THE BEST EDITING IN ANIMATION
Satoshi Kon told stories that, with the exception of Paprika, could have been feasibly told in live-action. He used the medium of animation so well, however, that you'd never want to see his films directly remade in live-action. His greatest skill was in his use of editing.
If Millennium Actress shows its age anywhere, it's in the animation itself. It was one of the last films mostly painted on traditional cels, and while the hand-painted aesthetic is appealing and fitting for the material, this was Kon's lowest-budgeted film and it shows in the relative stiffness of much of the movement. What is still practically unmatched, however, is the way Millennium Actress uses the freedom of animation to seamlessly transition between different eras and genres.
RECKONING WITH HISTORICAL SINS
In 2013, Hayao Miyazaki's The Wind Rises attracted controversy on both sides of the Pacific for opposing reasons. Many American critics felt the film was overly forgiving of its protagonist Jiro Horikoshi, a historical figure who, however well-meaning, was complicit in Japanese war crimes. Right-wing Japanese critics, in contrast, took issue with the film's acknowledgment of such war crimes at all. The documentary The Kingdom of Dreams and Madness revealed that Miyazaki originally intended the film as a harsher condemnation, but was pressured to soften it due to the fear of right-wing backlash.

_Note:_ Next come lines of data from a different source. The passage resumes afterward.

Calculated properties

Formula, Space group, Case, Method, Remark, Result
La2SnI2, P-3m1, "two-dimensional structure, 1 layer", rVV10, -, energy of cleavage 0.26 J/m2
lanthanum scandium oxide (LaScO3), P21/m, "(001) face, 6.4 Å film", r2SCAN meta-GGA, -, CBM depth below vacuum 1.54 eV
PtPd3, P-6m2, "gold replacing platinum, 25% Au", DFT-LDA, -, density of states within about 0.4 eV of the Fermi energy 1.608 states/eV per atom
WTi2VC4, R-3m, -, r2SCAN meta-GGA, -, lattice constant a 3.023 angstrom; c-axis length 29.85 angstrom
Ba2MgAu3Zn4, P-4m2, "cadmium replacing magnesium, 1 in 4", GGA-PBEsol, -, density of states within about 0.4 eV of the Fermi energy 0.510 states/eV per atom
PdAl5, I4/mcm, "indium replacing palladium, 1 in 8", r2SCAN meta-GGA, doubtful, substitutional energy 3.97 eV
Pd3In, Pm-3m, -, BEEF-vdW, -, density of states within about 0.4 eV of the Fermi energy 0.743 states/eV per atom
TaCrGaC, P-6m2, -, r2SCAN+rVV10, -, density of states within about 0.4 eV of the Fermi energy 0.410 states/eV per atom; spin polarization P close to the Fermi level 27.36 %; largest single-site spin moment (m_max) 1.911 Bohr magnetons
MgY3Rh8, Cm, "neutral yttrium vacancy (next to 3 Mg, 12 Rh and 1 Y), 36-atom cell, from the pure elements", r2SCAN+SOC, doubtful: it includes the strain energy of another functional's geometry, defect formation enthalpy ΔHf 3.73 eV
Y5InAl4, P4/mmm, "neutral aluminum vacancy (site 1 of 2), 40-atom cell", GGA-PBEsol, -, density of states within about 0.4 eV of the Fermi energy 0.507 states/eV per atom
CuAu3Li16, I4/m, -, MACE-MPA-0 (machine-learned potential), -, elastic modulus C44 20.87 GPa; highest Γ-point phonon frequency of the simulation cell 372.6 cm^-1; alloy formation enthalpy from the I4/m parent compounds AuLi4 and CuLi4 0.117 meV per atom; νH 0.321; longitudinal sound velocity vl (polycrystalline) 3.233 km s⁻¹; S-wave velocity of the polycrystalline material 1.660 km s⁻¹
FeMo3B4, Pm, -, HSE06 hybrid DFT, -, magnetic moment per atom 0.47 μB per atom
Hf2NbMn8Al, P3m1, -, BEEF-vdW, -, density of states within about 0.4 eV of the Fermi energy 1.224 states/eV per atom; spin polarization P close to the Fermi level 5.22 %; largest single-site spin moment (m_max) 0.936 Bohr magnetons
Cd5Zn2S4Se3, R3m, "neutral selenium vacancy (site 1 of 3), 42-atom cell", HSE06 hybrid DFT, -, calculated largest Eg near the Fermi energy 1.455 eV; calculated occupied-unoccupied gap 1.455 eV
LaPdZn, Pnma, -, r2SCAN meta-GGA, -, volume 21.5 Å³/atom
SnSi5C6, Pmm2, "bismuth replacing tin, 1 in 6", r2SCAN meta-GGA, -, "lattice constant a 3.156 angstrom; unit-cell parameter b 9.540 angstrom; c-axis length 4.461 angstrom; ⟨dNN⟩ (dopant site, 4-fold coordination) 2.195 angstrom; lattice volume change on a per-atom basis 0.397 %"
V2Mn4GeSi, P4/mmm, "neutral vanadium vacancy (site 1 of 2), 32-atom cell, from the pure elements", MACE-MPA-0 (machine-learned potential), -, defect formation enthalpy ΔHf 2.66 eV
(10-10) YCuZn surface, P-62m, 18.3 Å film, r2SCAN meta-GGA, -, density of states within about 0.2 eV of the Fermi energy 0.815 states/eV per atom
(100) Ru2Rh3Pt4 surface, C2/m, 10.9 Å film, r2SCAN+SOC, doubtful: it includes the strain energy of another functional's geometry, γ_surf 2.90 J/m2
HfGaTl2, Fmmm, -, SevenNet-0 (machine-learned potential), -, volume 22.5 Å³/atom
(100) V8Cr surface, I4/mmm, 17.7 Å film, MACE-MPA-0 (machine-learned potential), -, γ_surf 2.81 J/m2
(110) RbKMnF6 surface, F-43m, 11.8 Å film, vdW-DF-C09, doubtful: it includes the strain energy of another functional's geometry, γ_surf 0.33 J/m2
In4PAsSb2, Amm2, "sulfur replacing arsenic, 1 in 4", r2SCAN meta-GGA, -, "lattice constant a 4.457 angstrom; unit-cell parameter b 8.919 angstrom; c-axis length 12.52 angstrom; ⟨dNN⟩ (dopant site, 4-fold coordination) 2.689 angstrom; lattice volume change on a per-atom basis 0.208 %"
Heusler DyAu2In, -, -, GGA-PBEsol, -, density of states within about 0.2 eV of the Fermi energy 2.408 states/eV per atom; mean Fermi velocity ⟨vF⟩ 1.626 10⁵ m/s; spin polarization P close to the Fermi level -80.91 %; largest single-site spin moment (m_max) 4.706 Bohr magnetons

Perhaps it's because it was a smaller production flying under the radar, or perhaps it's because the political atmosphere in 2001 was much different than in 2013, but Millennium Actress pulls off a more intense reckoning with Japan's past national sins in just a few scenes than The Wind Rises does in its entire runtime. While the focus of the film is less on politics and more on the general melodrama of Chiyoko searching for her lost lover, the way the story comes to its resolution could not be a sharper condemnation of fascist imperialism. One unnamed supporting character, an elderly policeman now living with the guilt of wartime-era crimes, proves particularly fascinating in looking at the ways post-war Japan moved on from its past. The political issues add a sharper edge to the film's sentimentality, and watching the film in 2019, as far-right movements are once again emerging worldwide, the story is all the more emotional.